Plato in this piece states that society lives in the deception of perception. He implies that in order for one to achieve the truth, they should engage in deep philosophical reasoning. He presents that tale in the context of education and implies that society does not want progress in this regard. He narrates the tale of prisoners who have been put in an underground cave since they were babies. Their hands and legs are restrained so they do not move and the only sight they enjoy is the cave’s back wall. Behind the curtain wall, men move about carrying stone objects and make sounds as they walk. These figures are projected on the wall the prisoners are looking at. They give names to these objects as an interpretation of the world comprehensible to them. The prisoners can be considered to be enjoying a scene as they were watching a puppet show day in day out. To them, it is the reality because they have not experienced anything different.

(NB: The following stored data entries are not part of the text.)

crystal, space group, system, theory, remark, result
the gas-phase reaction Al(CH3CH(CH2)CH3)2F → Al(CH3CH(CH2)CH3)(CH3CHCH2)F + CH3, -, -, ωB97M-V//PBE0-D3(BJ), not checked against measurements, ΔrH(298 K) 328.3 kJ mol⁻¹
alpha-quartz SiO2, -, "Li_i-C_Si pair, charge -1, C1 symmetry, local vibrational mode: the 3rd highest of 3, in a phonon gap", HSE06 at r²SCAN's lattice, "its lab check passed, but had no case like this", wave number within the harmonic approximation 994 cm⁻¹
O-for-Se substitution in a freestanding 1T-phase PtSe2 monolayer, -, -, HSE06 hybrid DFT, a hybrid suits the metal reservoir poorly; not checked against measurements, ΔHf(q = 0) vs O2 gas and solid Se 0.80 eV
gas-phase dissociative ionization e⁻ + NHtBu → (CH3)2CNH⁺ + CH3 + 2 e⁻, -, parent molecule: tert-butylaminyl radical, PBE0-D3(BJ)//ωB97X-D3(BJ), not checked against measurements, thermodynamic threshold energy at 0 K 9.55 eV
AlN(0001) with 0.75 ML NH2 + 0.25 ML NH3 on the surface Al atoms, -, "tetrakis(ethylmethylamido)hafnium adsorbed, surface cell area 1.00 nm²", transition-state theory on HSE06-D3(BJ)//r²SCAN+rVV10, not checked against measurements; crowded by its periodic images; the polar slab has an unscreened field, Arrhenius parameter Ea of molecular desorption at 250 °C 0.93 eV; log10 of the molecular desorption rate constant in s⁻¹ at 150 °C 8.7; log10 of the molecular desorption rate constant in s⁻¹ at 250 °C 10.9; log10 of the molecular desorption rate constant in s⁻¹ at 350 °C 12.3
rutile TiO2 with 1 Ba_Ti and 2 H_i per 8-f.u. cell, -, "minimum-energy arrangement among those tried, cell and ions relaxed to zero stress, Cm, a ≤ b along the undistorted rutile axes, single-domain state, fixed cell, 0 K", GGA-PBEsol, the same calculation in r2SCAN+rVV10 missed its lab check; the rutile cell is partly reconstructed; undoped rutile TiO2 comes out much too soft, average static permittivity ⟨εs⟩ 36.2; εs along a 35.1; static εr along b 38.7; zero-frequency relative permittivity for E ∥ c 35.0
the reaction Al(CH3)2ClI* → Al(CH3)2I* + Cl* on Al-terminated θ-CuAl2(001), -, -, harmonic transition-state theory on optB88-vdW//rev-vdW-DF2, "the same calculation in rev-vdW-DF2 missed its lab check on barriers; a lower path, on which other bonds change too, may exist", "base-10 logarithm of the forward reaction rate constant in s⁻¹ at 200 °C 5.6; base-10 logarithm of the forward reaction rate constant in s⁻¹ at 300 °C 6.7; base-10 logarithm of the forward reaction rate constant in s⁻¹ at 400 °C 7.6; log10 kb (s⁻¹ per site, unit coverages) at 300 °C 6.3"
MgCl⁺ formation from gas-phase MgClBr (e⁻ + MgClBr → MgCl⁺ + Br + 2e⁻), -, -, CCSD(T)//ωB97X-D3(BJ), not checked against measurements, thermodynamic threshold energy at 0 K 11.81 eV
Si(001)-(2×1):H surface (termination intact outside the sites involved), -, "cell's unreacted Ge-H bonds (1, held in place) around the step GeH3* → GeH* + H2(g) (at the two atoms of one dimer (Ge-GeH3 and Ge-H)), 2.4 nm² surface cell", PBEsol Born charges, "not checked against measurements; the product may have lower forms; rough, from few k-points", total integrated IR intensity of their stretching bands after the step (out-of-plane polarization) 19 km/mol
an isolated pair of neutral F atoms, -, "lowest electronic state found, relative to the separate atoms", scalar-relativistic PBE0, not checked against measurements, pair interaction energy at an interatomic distance of 0.07 Å 10526.0 eV; pair interaction energy at an interatomic distance of 0.1 Å 6251.6 eV; pair interaction energy at an interatomic distance of 0.125 Å 4378.1 eV; pair interaction energy at an interatomic distance of 0.15 Å 3215.8 eV; pair interaction energy at an interatomic distance of 0.2 Å 1932.6 eV; pair interaction energy at an interatomic distance of 0.25 Å 1265.9 eV
gaseous IrBr(CO), -, name: bromo(carbonyl)iridium, B2GP-PLYP-D3(BJ)//ωB97X-D3(BJ), "the singlet is spin-contaminated, so the true gap is probably about twice this", relative electronic energy of the singlet (triplet = 0) 0.26 eV
aqueous cleavage of the As-O bond of As(OH)2-OAs(OH)2 (a cluster model of the native oxide of a III-V compound of As) by H2O2 (keeping its O-O bond), -, "3 additional explicit water molecules, 1 M etchant, direct pathway without adduct formation", PBE0-D3(BJ)/SMD//B3LYP-D4, this method missed its lab check; the change with temperature is unreliable; a lower path may exist, log10 of the reaction rate per bond in 1/s from the Eyring equation at 80 °C with 1 M etchant -0.4
monoclinic HfO2(010) sandwiched between TiN(001) electrodes with an excess of 3.7 O atoms/nm², -, Ti atom (bonded to 4 N at 1.94 to 2.15 Å and 1 O at 1.95 Å; 2.2 Å from the defect's centre; in the electrode's outer plane) at an N vacancy (in the electrode's outer plane) in a stack, r2SCAN meta-GGA, one small model of the interface, ground-state Bader charge of Ti 1.84 e
the aqueous cleavage of the Si-O bond of Si(OSiH3)2F-OSiH3 (a cluster model of SiO2) by acid hydrolysis with H3O⁺, -, "3 further explicit waters, etchant at 1 mol/L, associative path", ωB97M-V/SMD//B3LYP-D4, "this method missed its lab check; the change with temperature is unreliable; probably too high, as the hydronium must stay beside the bond", Gibbs free energy barrier at 80 °C (largest rise from the reactants or any preceding minimum) 113.8 kJ mol⁻¹; log10 of the reaction rate per bond in 1/s from the Eyring equation at 80 °C with 1 M etchant -4.0; Gibbs free energy barrier at 160 °C (largest rise from the reactants or any preceding minimum) 129.4 kJ mol⁻¹; log10 of the reaction rate per bond in 1/s from the Eyring equation at 160 °C with 1 M etchant -2.7
a-InGaZnO (In:Ga:Zn = 2:1:1), -, "O atom (bonded to 2 In, 1 Ga and 1 Zn; 3.46 Å from the defect) at an O vacancy holding one H (charge +1; as H on metal; the missing O was bonded to 2 In and 2 Zn; nearest metals Zn at 2.0 Å, In at 2.2 Å, In at 2.2 Å, Zn at 2.5 Å and Zn at 3.5 Å)", r2SCAN meta-GGA, "not checked against measurements; a learned potential made the glass; without the cell's charged background, about 0.2 eV higher per unit of positive charge; with the core hole its sign may differ", initial-state contribution to the O 1s binding energy shift from the average over O atoms in the defect-free film 0.60 eV; initial-state O 1s core-level binding energy shift relative to the same atom in the defect-free structure 0.21 eV
amorphous Ga-Zn-O with Ga:Zn = 1:5, -, "O atom (neighbours Ga at 1.84 Å (which has 4 O), Zn at 1.84 Å (3 O), Zn at 1.90 Å (4 O); 3.41 Å from the defect) at an O vacancy holding one H (charge +1; as H on metal; the missing O was bonded to 4 Zn; nearest metals Zn at 1.7 Å, Zn at 2.1 Å, Zn at 2.8 Å, Zn at 3.2 Å and Zn at 3.6 Å)", r²SCAN ΔSCF, "not checked against measurements; a learned potential made the glass; includes a lasting rearrangement of the glass; without the cell's charged background, about 0.2 eV higher per unit of positive charge", O 1s BE shift vs. mean O BE of the defect-free film 0.67 eV
pair of neutral Ta and Ir atoms in vacuum, -, "positive sign corresponds to δ+ on Ir, lowest electronic state obtained", scalar-relativistic r²SCAN, -, μ(R = 1 Å) -3.12 D; μ(R = 1.1 Å) -3.12 D; μ(R = 1.2 Å) -1.67 D; μ(R = 1.3 Å) -1.64 D; μ(R = 1.4 Å) -0.34 D; μ(R = 1.5 Å) -0.68 D
H interstitial near the amorphous Al2O3/amorphous InGa3Zn2O8 interface, -, "z = 1.9 Å into a-Al2O3 (z = 0 at interface 1), nearest bonded atoms 1 O at q = +1 and 1 Ga at q = -1", HSE06 hybrid DFT, one site in one model; one charge is only metastable; its depth differs with its charge; this method missed its lab check, thermodynamic transition level ε(+1/-1) relative to the valence band maximum of amorphous InGa3Zn2O8 3.52 eV; (+1/-1) charge transition level below the CBM of amorphous InGa3Zn2O8 -0.66 eV; thermodynamic transition level ε(+1/-1) relative to the valence band maximum of amorphous Al2O3 3.23 eV; (+1/-1) charge transition level below the CBM of amorphous Al2O3 2.21 eV
gas-phase dissociation AlCl(OEt)⁻ → Al(OEt) + Cl⁻, -, -, ωB97M-V//ωB97X-D3(BJ), not checked against measurements, fragmentation energy at 0 K 1.31 eV
pair of neutral H and Re atoms in vacuum, -, "lowest-energy state found, classical scattering from the repulsive branch, as a function of c.m. collision energy", scalar-relativistic ωB97M-V, not checked against measurements, momentum-transport cross section for collisions at 100 eV 1.19 Å²; momentum-transport cross section for collisions at 300 eV 0.587 Å²; momentum-transport cross section for collisions at 1000 eV 0.227 Å²; momentum-transport cross section for collisions at 3000 eV 0.0841 Å²
TiN(100) (clean surface), -, "reaction C6H6N* + H2O → aniline + OH* at a full inhibitor layer of aniline (bound by aniline → C6H6N* + ½ H2; 4.5 per nm²), surface cell area 1.78 nm²", optB88-vdW//r²SCAN+rVV10, r2SCAN+rVV10 missed its lab check on layers' densities and losses, "activation barrier from the adsorbed state 0.16 eV; transition-state energy relative to the separated reactants -1.00 eV; adsorbed-product state energy with respect to the isolated reactants -1.30 eV; ΔEr for non-interacting reactants going to non-interacting products 0.52 eV; E(separated products) − E(separated reactants), with the surface annealed 0.26 eV; E_des of the gaseous product 1.82 eV"
a 4-atom Cu cluster on bare GaAs(110), -, unreacted with the surface, rev-vdW-DF2, the same calculation in r2SCAN+rVV10 missed its lab check; an atom lies within the surface; rests on an intact structure that is metastable against reacting with the surface; the flat form isn't level, energy of the heaped or upright form less the flat-lying form -0.06 eV
non-crystalline Si3N4 with 4.3 surface NH2 and 4.3 surface NH per square nanometer, -, "reaction Mo(CO)6 → Mo(CO)5* + CO at a full inhibitor layer of benzenethiol (bound by PhSH + NH2* → C6H5S* + NH3; 3.4 per nm²), less one molecule per cell,, lateral cell area 1.16 nm², under 10 Pa of gas", transition-state theory on HSE06-D3(BJ)//r²SCAN+rVV10, not checked against measurements; an unconfirmed saddle; its edge-sharing tetrahedra may be unusually reactive; one patch of a glass that a learned potential made; the slab has a lower form; with estimated vibrations, "log10(r_net / s⁻¹) per site at 150 °C, competing reactions neglected -12.3; log10(r_net / s⁻¹) per site at 250 °C, competing reactions neglected -10.1; log10(r_net / s⁻¹) per site at 350 °C, competing reactions neglected -8.5"
Al, Fm-3m, "unsupported Ø 0.95 nm nanowire with [111] axial orientation, made, 31 atoms per period", RPBE on rescaled r²SCAN geometries, this method missed its lab check on elements' work functions, WF 3.82 eV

To continue the explanation of why Plato might consider society as anti-progress, he says that one of the prisoners is able to break free someway. The first thing he does is look back at the fire, which can be interpreted to mean enlightenment and the realization of one’s ignorance. However, the prisoner feels his eyes hurting from the light emanating from the flame and instantly feels the urge to turn around. Plato puts it in this manner; “retreat to the things which he could see properly, which he would think really clearer than the things being shown him.” (2). These words can be interpreted to mean the prisoner is not comfortable with progress and wants to feel the comfort of seeing things the way he understands. The prisoner, however, proceeds out but with immense difficulty.

Outside he is met with the sun and still finds it easier to concentrate his vision on the shadows, and the reflections of items in the water. Plato uses light metaphorically to represent understanding. So when the prisoner is able to comfortably focus on the light, he sees the truth of everything and pities the prisoners he has left behind. Out of compassion he goes back to the cave and tries to enlighten his fellow prisoners and speak of his discoveries but they greet him with the animosity because he has brought new ideas that are conflicting with what they know. Plato insinuates that society is ignorant and indifferent to people who are offering additional information. Because it becomes obvious he is talking about him as a philosopher, Plato states that “your philosophical journey sometimes may lead your thinking in directions that society does not support.” (3). Plato suggests that society is imprisoned by ignorance.

I relate to the Allegory of the Cave through the difficulty of the education process. The process of making headway out of the cave is difficult and from time to time requires force and lots of assistance. Like the majority of the people, I believe for one to get an education they must undergo a struggle. His implication that education involves a struggle is very relatable for me. It does not necessarily matter if he is talking about deep education and enlightenment. What I might refuse to accept as a reflection of myself is the struggle to see the truth and be critical thinkers. I am open-minded and would like to experience new dimensions of reality, the question might, however, be how far I am willing to reach there. It is, however, true that society, I included is resistant to revelations. Sometimes or most of the time ignorance is bliss because facing a revelation may not be desirable and may bring regrettable feelings.

The problem with the ideas in Allegory of the Cave is that Plato does not have regard for bodily qualities and describes the existence of society solely on the basis of wisdom. He does not want the prisoners to general sensual pleasures, which like people tied to a boulder and tossed at sea sink into the world of darkness. It is unrealistic to expect the world to nurture the virtue of wisdom, an innate quality, and abandon pluses of the soul affiliated to bodily qualities and which unlike wisdom can be achieved through habit and exercise.

Works Cited

Plato., Lee, H. and Lane, M. The Republic. London: Penguin, 2007.